The town on Cheung Chau, more than any other place in Hong Kong, reminded me of Taiwan. I can be more specific. It reminded me of the back streets of cities in southern Taiwan. I felt like I was wandering through an old section of Tainan or Kaohsiung. Except the language was different. And there were more Westeners about than I would expect. And there were people in little village greens playing croquet.


A sign in a little store in the Cheung Chau back alleys.

We ate dinner - seafood, of course - at a harborfront restuarant (despite an intriguing name and a mention in Lonely Planet, we gave Morocco Indian Food a pass) and took the ferry directly back to Central, giving us some stunning glimpses of the nighttime skyline along the way.

On Sunday: Macau.

Neither of us had been there, and a ferry from HK is relatively cheap and gets you there in under 90 minutes. For the purpose of traveling it's like crossing a national border, so we each collected a total of 4 new passport stamps in one day (and had to fill out 2 H1N1 flu questionnaires each).

Macau is best known for gambling, which neither of us is particularly interested in. I probably don't have enough self-control for gambling, and wouldn't know when to stop. With disastrous results. So we steered clear of the casinos and headed for historical touristy Macau.


You can still see some Portuguese, although I think maybe I heard people speaking it only once.




The most important old tourist sight is, of course, the ruins of St. Paul's. There is a nonstop crowd of tourists with cameras in the plaza in front.

The old town is beautiful. It feels like how I imagine an old city in southern Europe probably feels to wander through (not that I'd know). Of course, there's plenty of new development along roads that get a lot of tourists, and depending on where you point your camera, you might get this gigantic monstrosity towering above the old-timey cityscape.

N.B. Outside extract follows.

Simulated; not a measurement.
{"formula": "Na2Cu2ThSe4", "space_group": "C2/m", "property": "refractive index and optical absorption", "method": {"name": "r²SCAN by independent particles, moved to HSE06's gap, without excitons, local fields, phonons or spin–orbit coupling", "program": "dft", "known_error": "In our tests on 54 crystals with direct gaps over 1.2 eV, it missed the refractive index measured below the gap by 3% on average, while Abbe numbers were about a quarter too high, and absorption near the edge was often only half the measured."}, "notes": ["The onsets share the error of HSE06's gap. In our tests on 80 compounds of Cu or Ag, HSE06 missed the measured gap by 0.35 eV on average, and was usually too narrow.", "The remaining notes are on the crystal's structure and ground state.", "r²SCAN puts Cu's and Ag's filled d levels too high, so such a compound's gap is typically 0.6 to 1.1 eV too narrow, and can close."], "caution": "Some of these results are doubtful; see the notes after them.", "values": {"refractive_index_at_long_wavelengths": 2.56, "electronic_permittivity": 6.53, "refractive_index_at_589_nm": 2.87, "refractive_index_at_589_nm_by_polarisation": {"at 35° from c": 2.7, "along b": 2.92, "at 11° from a": 2.98}, "birefringence_at_long_wavelengths": 0.181, "birefringence_at_589_nm": 0.285, "abbe_number": null, "onset_of_direct_absorption_at_1_per_μm_eV": 2.14, "onset_above_band_gap_eV": 0.64, "onset_of_direct_absorption_at_10_per_μm_eV": 3.0, "direct_absorption_at_589_nm_per_μm": 0.75, "efficiency_of_an_ideal_solar_cell_0.5_μm_thick_by_direct_absorption_percent": 15.0}, "structure": {"cell": {"a": 14.75, "b": 4.07, "c": 7.648, "beta": 113.65}, "sites": [["Na", "4i", 0.1353, 0, 0.5722], ["Cu", "4i", 0.3136, 0, 0.0035], ["Th", "2a", 0, 0, 0], ["Se", "4i", 0.2137, 0, 0.205], ["Se", "4i", 0.4836, 0, 0.2568]], "relaxed_in": "r²SCAN", "starting_structure": "a calculated one from the Alexandria database"}, "ground_state": {"method": "r²SCAN", "program": "dft", "energy_above_hull_meV_per_atom": 25, "magnetic_order": "none"}, "notes_on_the_results": {"notes": ["Every transition is moved up by 0.49 eV, which makes the least direct gap 1.50 eV, as in HSE06. That is also its band gap.", "The transition across r²SCAN's least direct gap, at Γ, is weak: its Kane energy 2|p|²/m is 0.04 eV, as a mean over polarisations. The first transition at that point whose mean Kane energy is 1 eV or more lies 0.64 eV higher.", "Direct absorption that is under 1 per μm, but can still matter in a thick piece, begins at the least direct gap of 1.50 eV.", "Some polarisation reaches 1 per μm at 2.04 eV, and at 2.20 eV all of them do, a spread of 0.15 eV. The first polarisation lies nearly perpendicular to the bc plane and the last at 34° from c, 64° apart.", "Up to 8 eV, the mean ε₂, smoothed by 0.1 eV, has peaks of 8.1 at 3.9 eV and 8.2 at 6.8 eV.", "Light of 589 nm lies above the direct gap, so the index there is the real part of a complex one, which we haven't tested and which can change fast with the wavelength. The mean index rises by 0.2792 from 656 to 486 nm, for an Abbe number of 6.7, which doesn't count, since the crystal absorbs at or near those wavelengths.", "Sunlight (AM1.5G) offers 29.1 mA/cm² above the band gap of 1.50 eV, of which a film 500 nm thick on a mirror, with no reflection at its front, absorbs 13.8. With only the radiative loss of a perfect absorber with that gap, a film's efficiency would be 15.0%."]}, "run_times": {"this_property": ["HSE06 single point with band energies (9 atoms, 80 k-points, bands at 2 k-points): 49 s on 16 vCPUs (Intel Xeon).", "r²SCAN single point with independent-particle optics (9 atoms, 80 k-points, 118 bands, k·p interpolation between the k-points): 79 s on 4 vCPUs (Intel Xeon).", "r²SCAN single point with independent-particle optics (9 atoms, 80 k-points, 1 k-point for the optics, 26 empty bands): 13 s on 4 vCPUs (AMD EPYC).", "Together these used 19 vCPU-minutes."]}}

But the food is wonderful, including the ubiquitous little almond cookies sold in a thousand little shops. Also, the egg tarts are the best in the world. And I'm comparing them to the ones in Hong Kong.

Macau may be small (however big you think Macau is, it's smaller) but I think I could probably enjoy another visit there. We never left the old city to explore the regions further south. Lonely Planet implies the best food in all of Macau is to be found there.